Fine Art Society, New Bond Street. The Twentieth Century exhibition of British art. Some outstanding work on display, with the pick of the bunch being Sutherland's later Picton, Ben Nicholson's linocut textile Princess, linocut Abstract with a Red Circle (right), David Jones' Sheep and Birds in the Park, as well as Ravilious and Paul Nash. Of particular interest to me was seeing another version of Edward Bawden's huge linocut Brighton Pier, this version (1957) differs slightly from the one at the Fry Gallery in Saffron Walden (1977), although I don't know if it is of the same series as the one at the V & A. Also impressed by the work on show of John Cecil Stephenson (Funghi, 1933).

Thursday 13 October 2005

My Name is Rachel Corrie at the Royal Court

My Name is Rachel Corrie, Royal Court Theatre. Uncomfortable viewing, especially given the location of the Royal Court in Sloane Square where Corrie look-a-like gap year students traipse from one overpriced designer shop to another.

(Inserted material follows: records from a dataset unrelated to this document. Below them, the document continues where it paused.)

First-principles data

Q: What does r2SCAN give for Sr3In2O6 (space group I4/mmm) (+1.5% biaxial strain in the (001) plane, other dimensions held)?
A: The mean distance to the nearest neighbour is 2.201 Å, the shortest distance from O to its first shell of neighbours is 2.069 Å and the longest distance from O to its first shell of neighbours is 2.130 Å.

Q: What does r2SCAN give for V2RbS2O (space group No. 123) (lattice fixed to that of CsV2S2O)?
A: The mean distance to the nearest neighbour is 2.435 Å and the mean distance from the Rb site to its 22 nearest neighbours is 3.914 Å.

Q: What does PBEsol give for CsTmTe2 (space group No. 166) (lattice fixed to that of TmTlTe2)?
A: The mean distance to the nearest neighbour is 3.082 Å and the mean distance from the Cs site to its 6 nearest neighbours is 3.468 Å.

Task: estimate the r2SCAN result for Cu4BaSe3 (space group No. 63) (ε_biax = +3% in the (100) plane, all other strains zero).
Answer: mean distance to the nearest neighbour 2.548 Å, shortest distance from Cu to its first shell of neighbours 2.404 Å and longest distance from Cu to its first shell of neighbours 2.965 Å

Task: estimate the PBEsol result for CrRh3 (space group Pm-3m) (+2% biaxial strain in the (001) plane, other dimensions held).
Answer: mean distance to the nearest neighbour 2.670 Å, shortest distance from Rh to its first shell of neighbours 2.670 Å and longest distance from Rh to its first shell of neighbours 2.697 Å

Task: estimate the r²SCAN+rVV10 result for ZnSnS2 (space group No. 186) (lattice fixed to that of SnZnSe2).
Answer: mean distance to the nearest neighbour 2.507 Å and mean distance from the S site to its 3 nearest neighbours 2.509 Å

Q: What does r2SCAN give for D1a Cu4Ti (ε_biax = +4.5% in the (001) plane, all other strains zero)?
A: The mean distance to the nearest neighbour is 2.650 Å, the shortest distance from Ti to its first shell of neighbours is 2.662 Å and the longest distance from Ti to its first shell of neighbours is 2.701 Å.

Task: estimate the r2SCAN result for Ga2NbTiAs2 (space group No. 99) (lattice fixed to that of TiNbSi2As2).
Answer: mean distance to the nearest neighbour 2.546 Å and mean distance from the Ga site to its 8 nearest neighbours 2.619 Å

Q: What does r2SCAN give for InGa5AsBi5 (space group P3m1) (on the lattice of InGa5AsSb5)?
A: The mean distance to the nearest neighbour is 2.617 Å and the mean distance from the Bi site to its 4 nearest neighbours is 2.671 Å.

Task: estimate the r2SCAN result for Cr5V3 (space group No. 123) (ε_biax = +2% in the (110) plane, all other strains zero).
Answer: mean distance to the nearest neighbour 2.477 Å, shortest distance from V to its first shell of neighbours 2.503 Å and longest distance from V to its first shell of neighbours 2.584 Å

Task: estimate the r2SCAN result for Ca4Zn2N2BiSb (space group P4/mmm) (+3% shear strain between [001] and [110]).
Answer: mean distance to the nearest neighbour 2.451 Å, shortest distance from Bi to its first shell of neighbours 3.205 Å and longest distance from Bi to its first shell of neighbours 3.557 Å

Q: What does r2SCAN give for D022 Pd3Ta (+2.4% strain along [100], no Poisson relaxation)?
A: The mean distance to the nearest neighbour is 2.790 Å, the shortest distance from Ta to its first shell of neighbours is 2.789 Å and the longest distance from Ta to its first shell of neighbours is 2.836 Å.

Q: What does r2SCAN give for Ni4Hf8As3P (space group No. 8) (ε_biax = +1.5% in the (001) plane, all other strains zero)?
A: The mean distance to the nearest neighbour is 2.531 Å, the shortest distance from Ni to its first shell of neighbours is 2.335 Å and the longest distance from Ni to its first shell of neighbours is 3.023 Å.

Task: estimate the r2SCAN result for Be4CsSb3 (space group No. 123) (lattice fixed to that of CsBe4As3).
Answer: mean distance to the nearest neighbour 2.526 Å and mean distance from the Sb site to its first shell of neighbours 2.418 Å

Q: What does r2SCAN give for Ir2NbGe2 (space group I4/mmm) (on the lattice of Co2NbGe2)?
A: The mean distance to the nearest neighbour is 2.374 Å and the mean distance from the Ir site to its 4 nearest neighbours is 2.331 Å.

Q: What does r2SCAN give for Ni3Sb2 (space group No. 72) (lattice fixed to that of Pd3Sb2)?
A: The mean distance to the nearest neighbour is 2.606 Å and the mean distance from the Ni site to its 10 nearest neighbours is 2.843 Å.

Calculated properties

formula; space group; case; theory; remark; result; experimental value
W2MoS6; Cm; isolated sheet, 2 ML; rVV10; doubtful; valence band maximum below the vacuum level 5.53 eV; -
ordered Al2Sn0.5Si0.5O5; Amm2; -; MACE-MPA-0 (machine-learned potential); -; formation enthalpy -2.79 eV/atom; -
ScAlN2; Pna21; (010) surface, 10.3 Å film; DFT (PBEsol); -; valence band maximum below the vacuum level 4.44 eV; -
ordered ZnSe0.2Te0.8; I-4; -; HSE06@PBE; -; calculated band gap 2.15 eV; -
ordered Hg0.5Zn0.5S0.5Se0.5(11-20) slab; P3m1; thickness t = 4.0 Å; DFT (PBEsol); -; γ_surf 0.16 J m⁻²; -
ordered PbSe0.75S0.25; Pm-3m; -; DFT (PBE); -; θD from the mean sound velocity 200.9 K; -
rhombohedral CrCl3; R-3; sheet, 2 layers; RPBE; -; valence band maximum below the vacuum level 6.56 eV; -
ordered CdS0.5Se0.5; R3m; V_Se^{×} (site 1 of 2), pure-element reservoirs, 32-atom supercell; DFT (PBEsol); -; defect formation enthalpy ΔHf 2.63 eV; -
Ag; -; -; rev-vdW-DF2; doubtful; DOS near EF (about ±0.4 eV) 0.314 states/eV per atom; -
IrPt; Pmmn; Co_Pt, 1 out of 16; DFT (PBEsol); -; "DOS near EF (about ±0.4 eV) 1.162 states/eV per atom; spin polarization ratio near the Fermi energy -1.35 %; net spin magnetisation per cell 1.994 μB; maximum local spin moment 1.651 μB"; -
tetragonal zircon BiVO4; I41/amd; (110) surface, 7.8 Å film; PBE+U; -; valence band maximum below the vacuum level 7.36 eV; -
TiV2W3N6; Imm2; -; DFT-LDA; -; DOS near EF (about ±0.4 eV) 0.368 states/eV per atom; -
L10 NiPt(110) slab; -; thickness t = 7.7 Å; DFT (PBE); -; γ_surf 2.02 J m⁻²; -
BiSb3Te6; Cm; isolated sheet, 1 layer thick; PBE+D3; -; E_vac − E_CBM 4.08 eV; -
Be2ZnF6; C222; -; SevenNet-l3i5+D3(BJ) (machine-learned potential); -; largest normal-mode wavenumber at the simulation cell's Brillouin-zone center 846.6 cm-1; -
ordered Ta0.5Nb0.5P(010) slab; Cm; thickness t = 5.0 Å; DFT (PBE); -; γ_surf 2.71 J m⁻²; -
Sr2ZnWO6; P21/c; (010) surface, 5.7 Å film; DFT (PBEsol); -; valence band maximum below the vacuum level 4.85 eV; -
chalcopyrite CuInSe2; -; Ti_In, 1 out of 8; r2SCAN meta-GGA; doubtful: it includes the strain energy of another functional's geometry; ΔE_sub -0.72 eV; -
ordered Ge1.5Si1.5N4; C2; -; DFT (PBEsol); -; "a 9.367 angstrom; cell parameter along the b axis 6.639 angstrom; lattice parameter c 6.577 angstrom"; -
ordered Sn0.375Si0.125Ge0.5; P3m1; Sb_Si, 1 out of 4; DFT (PBE); -; calculated HOMO-LUMO energy gap ΔEHL 0.000 eV; -
Sr3CdGe4Si; Cm; -; r2SCAN meta-GGA; -; DOS near EF (about ±0.4 eV) 0.194 states/eV per atom; -
ordered Sn0.5Ge0.5Se2; -; isolated sheet; MS2; -; E_vac − E_CBM 5.45 eV; -
wurtzite CdS; P63mc; Se_S, 1 out of 18; HSE06@PBE; -; "calculated maximum bandgap in the neighbourhood of the Fermi energy 2.166 eV; calculated HOMO-LUMO energy gap ΔEHL 2.166 eV"; undoped CdS (greenockite, P63mc): band gap 2.4 eV
GaSe; P-6m2; sheet, 4 layers; PBE+D3(BJ); -; "nearest-neighbor distance averaged over all atoms 2.461 angstrom; height difference Δz between the highest and lowest atoms 28.60 angstrom; average layer spacing d_avg 7.930 angstrom"; -
ordered AlP0.25As0.5Sb0.25; P3m1; -; DFT (PBE); -; "mh* (harmonic average over directions) 0.271 m_e; VRH shear modulus G 36.42 GPa; modulus of elasticity (Hill average) 91.88 GPa; elastic stiffness constant C11 117.2 GPa; elastic stiffness constant C12 41.86 GPa"; -
L12 Pt3Fe; -; -; DFT (PBEsol); not the ground state; maximum local spin moment 3.231 μB; ordered moment 3.3 μB (for Fe, neutron diffraction)
Na10In2Se3S5; P1; -; DFT (PBEsol); -; calculated band gap 1.76 eV; -
monoclinic InGaO3; C2/m; -; HSE06+D4; -; "calculated maximum bandgap in the neighbourhood of the Fermi energy 3.133 eV; calculated HOMO-LUMO energy gap ΔEHL 3.133 eV"; band gap 3.3 eV (β-Ga2O3 type, approximate)
rock salt GaN; Fm-3m; N_i^{×}, 32-atom simulation cell; PBEsol+D3(BJ); doubtful: the moment doesn't fit the electron count, so bands are partly filled on this k-mesh; "net spin magnetisation per cell 0.564 μB; maximum local spin moment 0.058 μB"; -
InScZnO4; R3m; -; DFT (PBE); -; calculated minimum direct band gap 1.972 eV; -
MgSb2; P21/m; (010) surface, 10.1 Å film; DFT (PBEsol); -; DOS near EF (about ±0.2 eV) 0.261 states/eV per atom; -
SiO2; P1; N_O (site 5 of 8), doped with 12.5% nitrogen; PBEsol+D3(BJ); -; "net spin magnetisation per cell 1 μB; maximum local spin moment 0.276 μB"; -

Simulation summary

Formula; Space group; Case; Theory; Remark; Result; expt.
Sn2HgS3; I4/mmm; (100) face, slab thickness = 8.1 Å; HSE06; doubtful: it includes the strain energy of another functional's geometry; specific surface energy -0.06 J/m^2; -
ZrNbSi2Bi2; P4mm; -; r²SCAN; -; mean atomic volume 20.6 Å³ per atom; -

Whatever your political position there is no doubting Corrie's humanity and her powerful writing, brought to life through a tour-de-force perfomance by Megan Dodds. Also see.

Saturday 1 October 2005

Elisabeth Frink at Sherborne House

Elisabeth Frink, Sherborne House. Interesting exhibition of Frink's graphic work. Outstanding screenprints of green men (left), horses and heads. The looseness of the drawn line and the colouring, as well as the monumental size of the stylised heads is both disconcerting and impressive.